Leftovers ...
Before I sat down to write this missive, I opened my notebook and found a few items left over from last week’s trip to Washington, D.C.
I thought I would share them with you.
On a blistering hot Friday morning, we took John Druce on a tour of the military monuments. At the World War II memorial fountain, a group of teenaged girls cooled their feet in the water. A pair of mallards were perched on the fountain’s spillway doing the same thing.
I stopped a workman who was picking up trash and asked him if the ducks were there all the time, and he just smiled. Then he told me how he had been at work since 4 a.m. cleaning the debris and dirt out of the fountain that had been deposited there by record rainfall.
By the way, we were all impressed by the lack of debris and trash on the National Mall, despite its heavy use by the public.
While we flew into Washington to view the U.S. Marine sites, a detour behind the Pentagon brought us to the spectacular Air Force memorial. Look it up, it is special.
Consisting of a trio of 200-foot-plus soaring stainless steel arches it represents the contrails of the Air Force Thunderbirds' signature bomb burst maneuver.

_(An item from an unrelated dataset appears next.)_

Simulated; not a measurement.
{"formula": "SrCaS6", "space_group": "C2", "property": "relaxed structure and formation energy", "method": {"name": "r²SCAN", "program": "dft", "known_error": "On compounds other than oxides and halides in our tests, it missed measured formation enthalpies by 0.06 eV per atom and volumes by 1.6% on average. Its competing phases and elements may have used any of our builds. Put on one zero, their energies agreed within 0.13 meV per atom in nine of ten, but about one magnetic run in fifty ended in another state."}, "notes": ["A learned potential took the relaxation's first steps, and DFT finished it. No distortion of lower symmetry was looked for, except any that an order of spins or orbitals brings, so the crystal may be unstable against one.", "The hull is built from a list of measured and predicted phases of these elements, in the same method. Most of those were relaxed by a learned potential and then loosely by DFT, which in a few left the potential's cell as it was.", "A label such as S1 counts that element's sites, in the structure's order.", "The formation energy is relative to fcc Sr (ferromagnetic in r²SCAN, unlike the real metal; the moments lower that metal by about 8 meV per Sr atom), fcc Ca and orthorhombic S₈.", "Our list of phases has no other structure of this formula, so none was compared.", "The gap in r²SCAN is typically 20 to 30% too narrow, by our tests."], "structure": {"cell": {"a": 7.881, "b": 7.075, "c": 6.838, "beta": 90.7}, "sites": [["Sr", "2a", 0, 0, 0], ["Ca", "2b", 0, 0.495, 0.5], ["S", "2a", 0, 0.456, 0], ["S", "2b", 0, 0.9697, 0.5], ["S", "4c", 0.1583, 0.6331, 0.8441], ["S", "4c", 0.1751, 0.1493, 0.6342]], "relaxed_in": "r²SCAN", "before_relaxation": {"source": "a calculated one from the Open Quantum Materials Database", "space_group": "C2", "cell": {"a": 7.867, "b": 7.092, "c": 6.867, "beta": 90.5}, "sites": [["Sr", "2a", 0, 0, 0], ["Ca", "2b", 0, 0.4939, 0.5], ["S", "2a", 0, 0.4561, 0], ["S", "2b", 0, 0.9671, 0.5], ["S", "4c", 0.1585, 0.6335, 0.8426], ["S", "4c", 0.1748, 0.1484, 0.6337]]}}, "values": {"formation_energy_eV_per_atom": -1.165, "energy_above_hull_meV_per_atom": 66, "cohesive_energy_eV_per_atom": 3.87, "band_gap_eV": 1.29, "gap_is_direct": true, "least_direct_gap_eV": 1.29, "density_g_per_cm3": 2.79, "volume_Å3_per_atom": 23.83, "magnetic_order": "none", "dimensions_of_bonding": 3, "is_polar": true, "nearest_neighbours_Å": {"S–S": 2.07, "Ca–S": 2.82, "Sr–S": 3.03}, "neighbours": {"Sr": "9 S at 3.03 to 3.43 Å [3 more S at 3.85 to 3.95 Å]", "Ca": "9 S (6 at 2.82 to 2.95 and 3 at 3.36 to 3.43 Å) [1 more S at 3.72 Å]", "S1": "2 S at 2.07 Å (106° apart), 1 Sr at 3.23 Å and 2 Ca at 3.43 Å", "S2": "2 S at 2.08 Å (105° apart), 1 Ca at 3.36 Å and 2 Sr at 3.43 Å", "S3": "1 S at 2.07 Å, 1 Ca at 2.82 Å and 2 Sr at 3.03 and 3.08 Å", "S4": "1 S at 2.08 Å, 2 Ca at 2.94 and 2.95 Å and 1 Sr at 3.06 Å"}, "lowest_mixture_of_other_formulas": [{"formula": "S", "share_of_atoms": 0.5}, {"formula": "CaS", "space_group": "Fm-3m", "share_of_atoms": 0.25, "formation_energy_eV_per_atom": -2.461, "structure_is_from": "the Materials Project"}, {"formula": "SrS", "space_group": "Fm-3m", "share_of_atoms": 0.25, "formation_energy_eV_per_atom": -2.464, "structure_is_from": "the Materials Project"}], "energy_above_that_mixture_meV_per_atom": 66}, "notes_on_the_results": {"notes": ["Through its 9 S, Sr shares edges with 4 Ca, and corners with 6 Sr and 4 Ca. Through its 9 S, Ca shares edges with 4 Sr, and corners with 4 Sr and 6 Ca.", "No moments survive from a start with parallel spins.", "The band gap is direct, at the zone-boundary point k = (1, 0, 0). Here k is in the reciprocal axes of the conventional cell."]}, "run_times": {"relaxation_and_ground_state": ["The learned potential PET-MAD, first guess at the structure, which DFT may not use (8 atoms): 11 s on 4 vCPUs (AMD EPYC).", "r²SCAN single point, 2 runs (8 atoms): 14 s (60 k-points, spin-polarised) and 17 s (196 k-points) on 4 vCPUs (AMD EPYC).", "r²SCAN relaxation (8 atoms, 60 k-points, 6 steps): 17 s on 4 vCPUs (AMD EPYC).", "r²SCAN single point with band energies, 2 runs (8 atoms, 60 k-points): 11 s (bands at 15 k-points) and 27 s (bands at 109 k-points) on 4 vCPUs (AMD EPYC).", "Together these used 6.5 vCPU-minutes."]}}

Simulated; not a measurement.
{"material": "amorphous Al₈₈Hf₁₂ oxide", "nominal_atomic_percent": {"Al": 34.38, "Hf": 4.69, "O": 60.94}, "how_its_cells_were_made": "The learned potential PET-MAD-S 1.6 cooled 6 melts of about 99 atoms (starting temperature 3000 to 3400 K) at 67 to 75 K/ps, with its pressure corrected to DFT's, to 45% of their starting temperature, and then to 300 K in a few ps. VASP, in r²SCAN+rVV10 without spin, then relaxed each glass's atoms and volume at 0 K. Springs kept the hot anions from pairing. So fast a quench leaves more disorder than a real glass has, and the composition may really crystallise or unmix.", "cell": "Number 6 of 6. One cell's values scatter about the glass's.", "atoms_in_the_cell": {"Al": 34, "Hf": 5, "O": 61}, "structure": {"method": "A learned potential's quench, last relaxed in r²SCAN+rVV10 by our DFT code.", "cubic_cell_side_angstrom": 10.183, "positions_angstrom": {"Al": [[7.82, 8.64, 6.9], [6.57, 5.39, 4.28], [7.22, 1.54, 6.83], [1.08, 9.01, 3.63], [3.61, 3.55, 4.7], [2.14, 0.68, 5.43], [9.19, 1.36, 9.01], [7.15, 3.88, 9.25], [4.14, 1.87, 0.32], [3.51, 9.38, 2.53], [4.14, 6.47, 4.37], [6.29, 8.49, 1.28], [9.02, 5.43, 5.98], [8.58, 0.68, 4.2], [6.48, 8.7, 4.1], [3.6, 6.8, 1.56], [5.2, 4.02, 1.8], [5.83, 4.36, 6.76], [1.11, 2.45, 0.08], [10.17, 4.58, 8.7], [4.03, 4.73, 9.02], [2.6, 5.86, 6.5], [8.82, 7.32, 2.43], [5.67, 6.95, 9.03], [0.14, 9.75, 1.37], [10.18, 2.47, 6.69], [7.17, 1.33, 1.06], [7.9, 4.65, 1.99], [5.85, 9.93, 8.89], [1.05, 6.01, 4.17], [3.67, 8.55, 7.24], [2.13, 6.78, 9.27], [0.74, 5.49, 1.23], [2.69, 1.75, 2.82]], "Hf": [[0.45, 8.16, 6.99], [8.64, 7.18, 9.49], [5.76, 1.75, 3.67], [3.52, 1.81, 7.58], [0.24, 3.25, 3.42]], "O": [[4.46, 2.14, 5.47], [4.04, 6.41, 9.85], [6.5, 3.89, 3.18], [0.01, 0.82, 0.15], [7.8, 2.13, 9.8], [10.03, 4.28, 6.92], [7.38, 8.43, 2.62], [9.19, 8.94, 8.17], [4.89, 1.18, 9.0], [6.66, 9.93, 0.29], [9.05, 3.35, 2.07], [3.05, 7.58, 3.41], [4.54, 8.34, 1.47], [5.0, 4.79, 5.16], [3.57, 0.79, 1.6], [2.18, 8.18, 8.14], [2.69, 5.13, 4.87], [0.11, 2.7, 8.71], [0.96, 9.42, 5.49], [9.27, 8.4, 0.87], [4.84, 8.53, 8.55], [2.07, 2.5, 4.39], [7.15, 1.63, 5.11], [4.07, 2.99, 3.04], [1.36, 2.33, 1.86], [7.33, 4.98, 5.87], [3.82, 7.12, 6.22], [0.15, 7.44, 3.46], [8.46, 5.03, 8.97], [4.12, 3.7, 7.47], [6.74, 7.16, 0.27], [6.71, 3.03, 7.63], [5.73, 5.24, 8.4], [9.21, 5.97, 1.18], [2.57, 0.15, 3.81], [1.33, 4.95, 2.75], [3.43, 10.14, 6.58], [1.7, 9.16, 1.89], [4.49, 5.6, 2.51], [5.67, 2.1, 1.43], [0.33, 6.53, 8.77], [7.1, 7.51, 8.07], [4.15, 3.71, 0.28], [6.68, 4.42, 0.7], [7.56, 1.06, 2.75], [7.81, 9.31, 5.15], [8.91, 1.33, 7.27], [5.24, 9.9, 3.61], [6.75, 10.12, 7.43], [1.16, 6.63, 5.9], [7.85, 5.98, 3.18], [1.93, 6.72, 0.83], [9.87, 10.1, 3.12], [2.52, 5.39, 8.18], [0.96, 4.29, 0.01], [1.63, 1.76, 6.77], [2.61, 1.95, 9.43], [8.95, 7.19, 6.34], [9.87, 4.89, 4.53], [5.82, 7.11, 4.47], [9.72, 1.99, 4.92]]}}, "density": {"method": "The volume that VASP's r²SCAN+rVV10 gave after the learned potential's quench.", "known_error": "It was 4% from the measured density (root mean square) in 45 oxide glasses and dense films.", "g_per_cm3": 4.38}, "thermal_conductivity": {"method": "Calculated by the harmonic theory of Allen and Feldman, in r²SCAN+rVV10 without spin, by our plane-wave PAW DFT code. That relaxed the cell's atoms again at its volume, to 0.003 eV/Å, and found its force constants by perturbation theory, at 500 eV and Γ. They were interpolated to 4×4×4 wavevectors, with the long-ranged forces of the Born charges. A mode's diffusivity sums its couplings to the others by the heat flux, and we gave that sum's delta function a Gaussian's standard deviation of 1.5 meV, which is four spacings of the lower half of the modes. The modes have Bose–Einstein statistics, and the structure is frozen at every temperature. Anharmonicity, the long free paths of sound waves, any electrons' heat and a film's interfaces are left out.", "known_error": "It usually reads low, and it failed its check on films. For about 55 bulk oxide glasses at room temperature, it gave a median 0.8 of the measured value, and 0.65 to 1.1 for eight in ten. About a quarter of those were measured as diffusivities, which we multiplied by our own heat capacities. For 19 oxide and nitride films the median was 0.8 too, but that range was 0.5 to 1.6, and it predicted the changes between one laboratory's films no better than assuming none. In–Zn and In–Ga–Zn oxides read 0.45 to 0.75, and no oxide of Hf or Zr could be checked. Other temperatures are nearly unchecked, and the cold values can be much lower still, as Si₃N₄'s was at 100 K.", "at_300_k_w_per_m_k": 1.3, "along_x_y_and_z_at_300_k_w_per_m_k": [1.23, 1.29, 1.38], "by_temperature_w_per_m_k": {"100 K": 0.457, "150 K": 0.749, "200 K": 0.985, "250 K": 1.16, "300 K": 1.3, "400 K": 1.47, "500 K": 1.57, "600 K": 1.63}}, "dielectric_response": {"method": "Perturbation theory in r²SCAN+rVV10 by our DFT code, on a shifted 2×2×2 mesh, with the ions' part from the harmonic modes at Γ. One soft mode can dominate that part in a cell.", "known_error": "These weren't themselves checked against measurements. In 356 oxide cells both constants were a median 2% above those of a method in VASP, whose static constant erred by about 25% against measured oxides. That one was 1.6 to 1.8 times too high for five of nine films with much La or Zr, and only 0.4 to 0.6 of the four highest measured constants, those of Nb₂O₅, SrTa₂O₆, LaLuO₃ and a bismuth borate.", "electronic_dielectric_constant": 3.11, "static_dielectric_constant": 10.6, "mean_born_charges_e": {"Al": 2.86, "Hf": 4.47, "O": -1.96}}, "run_times": ["r²SCAN+rVV10 relaxation, perturbation theory with a field and Allen–Feldman sums in our DFT code (100 atoms): 408 s on 16 vCPUs (AMD EPYC)."]}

On the day we were there, a pair of red-tailed hawks perched on the top of the tallest arch.
A nice man came up to us to explain the memorial and how it memorializes the brave men and women of the Air Force. After we thanked him, he mentioned that he was a retired U.S. Navy captain. In addition to the red-tails, other raptors seemed to have recaptured the nation’s capital. Not far from the Lincoln Memorial, we saw an eagle soaring over the Potomac River. At the Quantico Marine Base, it seemed that dozens of street lights were home to ospreys.
When we stopped for a visit at the office of Brunswick’s Angus King, Maine’s junior senator, we were greeted by Boothbay’s own Marge Kilkelly. When she found we were from Boothbay, she wanted us to know she was “a Brewer,” related to lobsterman Butch Brewer. Butch is the husband of the longtime Register editor Mary Dodge Brewer who recently passed away. Kilkelly asked that we pass on her condolences to the family, especially to Mary’s daughter, Sarah Morley, the Register's operations manager. We did.
As we waited outside Sen. King’s office, we noticed a man sitting on a marble bench in the entrance hall. It was Michael McFaul the U.S. Ambassador to Russia from 2012 to 2014. He has been a frequent guest on TV news shows appearing as an expert on US-Russia relations.
News reports say Russian president Putin said he would allow our FBI agents to question the Russian military officers named in federal indictments charging them with using the internet to interfere with the 2016 presidential election if, and it is a big if, his federal police could question Americans. He mentioned McFaul by name.
We told McFaul we hoped he would not fall for that ploy. He smiled and assured us he would not.
We were invited to attend a Marine Corps headquarters reception, hosted by Ronald L. Green, the Sergeant Major of the Marine Corps. When he was named as the top enlisted man in the Corps, there was some controversy as he was not an infantryman. He was an artilleryman. A “cannon cocker” in Marine parlance. When he was introduced to us, I mentioned I was an old Marine “cannon cocker” too, and he laughed. Then he said he was the last Marine artilleryman qualified to load and fire nuclear artillery shells. “I hope no one ever is called upon to use those skills,” I told him. “Me too,” he said.
When the gathering of Marines learned John Druce was a veteran of the World War II campaigns in the South Pacific, Sgt. Major Green was just one of the dozens of Marines, including a three-star general, who lined up to meet him and shake his hand.
We are in the middle of the Boothbay summer tourist season, and we all hear a lot of griping about the traffic conditions.
Well, it has been a while since I was caught up in the commuter traffic in a major city, but a few trips on the Washington freeways brought back one of the reasons we retired to the Boothbay peninsula.
But our driver showed us the trick he uses to navigate the bumper to bumper traffic. He drives an old Honda van and, when he wants to switch lanes, he just waits for a new Mercedes or shiny BMW to drive next to him, and he just edges over in front of them. “They always let me in,” he said.